Shree 420 is rich with symbols of the promise and pitfalls of post-partition India. Raj's emergence at the beginning of the film from his rural ramblings into the hard bustle of Bombay represents the country's transition from its traditional grounding to modern government and economics - and it is no coincidence that Raj is immediately taken advantage of upon his arrival in the city. There is a running semiotic pun based around Raj's honesty medal as he pawns it and redeems it; Raj's honesty itself is for sale. For most of the film, Raj is caught between a traditional simplicity, represented by Vidya (whose name means "knowledge") and the glitter and spangle of high-tone, high-stakes capitalism, represented by Maya (whose name means "illusion, trick, deceit"). The film pits pure, hardworking, homegrown virtue directly against the exotic, westernized world of greed and fraud. Ultimately the film weaves a complex and powerful social message, exhorting the everyday people - who in the film literally sleep on the doorstep of the fat-cat's opulent home - to work together to build an India that is modern and yet free of exploitation by that greedy element.

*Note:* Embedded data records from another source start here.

{"compound": "HfWO4", "space_group": "Cmmm", "method": "GGA-PBE", "formation energy [eV atom⁻¹]": -2.51}
{"compound": "AlRuN", "space_group": "P4/nmm", "method": "r²SCAN", "remark": "doubtful: it includes the strain energy of another functional's geometry", "formation energy [eV atom⁻¹]": 0.27}
{"compound": "Hf2PbSrO6", "space_group": "P4/mmm", "method": "TPSS", "remark": "doubtful: it includes the strain energy of another functional's geometry", "formation energy [eV atom⁻¹]": -3.01}
{"compound": "TaScO4", "space_group": "P-4m2", "method": "SevenNet-l3i5+D3(BJ) (machine-learned potential)", "formation energy [eV atom⁻¹]": -3.09}
{"compound": "Ga2InScO6", "space_group": "R3", "method": "GGA-PBE", "remark": "doubtful: it includes the strain energy of another functional's geometry", "formation energy [eV atom⁻¹]": -2.10}
{"compound": "ordered W0.75Mo0.25", "space_group": "R-3m", "method": "MACE-MPA-0 (machine-learned potential)", "formation energy [eV atom⁻¹]": 0.00}
{"compound": "GeTiO4", "space_group": "P-4m2", "method": "GGA-PBE", "remark": "doubtful: it includes the strain energy of another functional's geometry", "formation energy [eV atom⁻¹]": -2.09}
{"compound": "HgCsSb", "space_group": "P63/mmc", "method": "GGA-PBEsol", "formation energy [eV atom⁻¹]": -0.40}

The richness of the narrative and its symbolic arsenal is matched - even exceeded - by Shree 420's pure entertainment value. Raj Kapoor is a masterfully physical performer, moving fluidly between Chaplinesque antics and Cary Grantish suavity as quickly as changing a mask (another of the film's recurring symbols). He is a delight to watch. Nargis, one of the greatest stars of the era, has an ineffable grace that transcends beauty, a riveting poise and a presence. She ranges from firmly proud in her early meetings with Raj, to bashfully passionate as their romance develops, to heartbreakingly wounded when she is insulted by Maya. In either of the stars' performances it is clear why this film is a revered classic. Nadira is car-wreck compelling (and maddeningly sexy) in her career-defining vampish turn as the bitter, manipulative Maya (screencap below). Finally, there are the film's timeless songs, from Raj Kapoor's iconic "Mera joota hai japani," to the tender declaration of love in "Pyaar hua ikraar hua," to the exuberant peasant dance of the vagrants in "Ramaya vastavaya," to Nadira's seductive call to the dark side, "Mud mud ke na dekh". I haven't named them all and I don't doubt that someone will chime in with another favorite - they are all that special. My friend Sanket at Bollywood Music Club has more about the delicious music of Shree 420
There are volumes more that could be said and have been said about this film, its place in Hindi cinema, and the significance of its social commentary. But if you haven't seen Shree 420, don't spend any more time reading about it - just go and watch it.